* Your objective
Only an exact repetition of the lines from the one that holds "A neutral Si" to the end of the records is wanted.
**** The data ****
Relaxed structures: Ru4Ge3Si

One point defect at a time was put into Ru4Ge3Si: Si vacancy; Ru vacancy (next to 6 Ge, 6 Ru and 1 Si). The perfect cell has 32 atoms. Its lattice was held, and the atoms relaxed.

A neutral Si vacancy in Ru4Ge3Si (R3), 32-atom cell, relaxed in PBEsol (Quantum ESPRESSO):
{"group": "R3", "cell": {"a": 13.626, "c": 8.238}, "sites": [["Ge", "9b", 0.0248, 0.138, 0.6342], ["Ge", "9b", 0.0249, 0.636, 0.6357], ["Ge", "9b", 0.0297, 0.2146, 0.9759], ["Ge", "9b", 0.1879, 0.0511, 0.295], ["Ru", "3a", 0, 0, 0.3916], ["Ru", "9b", 0.0408, 0.3365, 0.2111], ["Ru", "9b", 0.0472, 0.8377, 0.211], ["Ru", "9b", 0.126, 0.1176, 0.8713], ["Ru", "9b", 0.1623, 0.7085, 0.2096], ["Ru", "9b", 0.1657, 0.8323, 0.7097], ["Si", "9b", 0.1648, 0.3341, 0.4207]]}

A neutral Ru vacancy (next to 6 Ge, 6 Ru and 1 Si) in Ru4Ge3Si (R3), 32-atom cell, relaxed in PBEsol (Quantum ESPRESSO):
{"group": "R3", "cell": {"a": 13.626, "c": 8.238}, "sites": [["Ge", "9b", 0.0204, 0.634, 0.6371], ["Ge", "9b", 0.0252, 0.1373, 0.6348], ["Ge", "9b", 0.0293, 0.2213, 0.9679], ["Ge", "9b", 0.1784, 0.0447, 0.3059], ["Ru", "9b", 0.0428, 0.3338, 0.2118], ["Ru", "9b", 0.0445, 0.8436, 0.203], ["Ru", "9b", 0.1255, 0.1218, 0.8751], ["Ru", "9b", 0.1634, 0.7081, 0.2113], ["Ru", "9b", 0.1658, 0.8316, 0.7089], ["Si", "3a", 0, 0, 0.0981], ["Si", "9b", 0.0028, 0.5029, 0.0856]]}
****
* Your solution
A neutral Si vacancy in Ru4Ge3Si (R3), 32-atom cell, relaxed in PBEsol (Quantum ESPRESSO):
{"group": "R3", "cell": {"a": 13.626, "c": 8.238}, "sites": [["Ge", "9b", 0.0248, 0.138, 0.6342], ["Ge", "9b", 0.0249, 0.636, 0.6357], ["Ge", "9b", 0.0297, 0.2146, 0.9759], ["Ge", "9b", 0.1879, 0.0511, 0.295], ["Ru", "3a", 0, 0, 0.3916], ["Ru", "9b", 0.0408, 0.3365, 0.2111], ["Ru", "9b", 0.0472, 0.8377, 0.211], ["Ru", "9b", 0.126, 0.1176, 0.8713], ["Ru", "9b", 0.1623, 0.7085, 0.2096], ["Ru", "9b", 0.1657, 0.8323, 0.7097], ["Si", "9b", 0.1648, 0.3341, 0.4207]]}

A neutral Ru vacancy (next to 6 Ge, 6 Ru and 1 Si) in Ru4Ge3Si (R3), 32-atom cell, relaxed in PBEsol (Quantum ESPRESSO):
{"group": "R3", "cell": {"a": 13.626, "c": 8.238}, "sites": [["Ge", "9b", 0.0204, 0.634, 0.6371], ["Ge", "9b", 0.0252, 0.1373, 0.6348], ["Ge", "9b", 0.0293, 0.2213, 0.9679], ["Ge", "9b", 0.1784, 0.0447, 0.3059], ["Ru", "9b", 0.0428, 0.3338, 0.2118], ["Ru", "9b", 0.0445, 0.8436, 0.203], ["Ru", "9b", 0.1255, 0.1218, 0.8751], ["Ru", "9b", 0.1634, 0.7081, 0.2113], ["Ru", "9b", 0.1658, 0.8316, 0.7089], ["Si", "3a", 0, 0, 0.0981], ["Si", "9b", 0.0028, 0.5029, 0.0856]]}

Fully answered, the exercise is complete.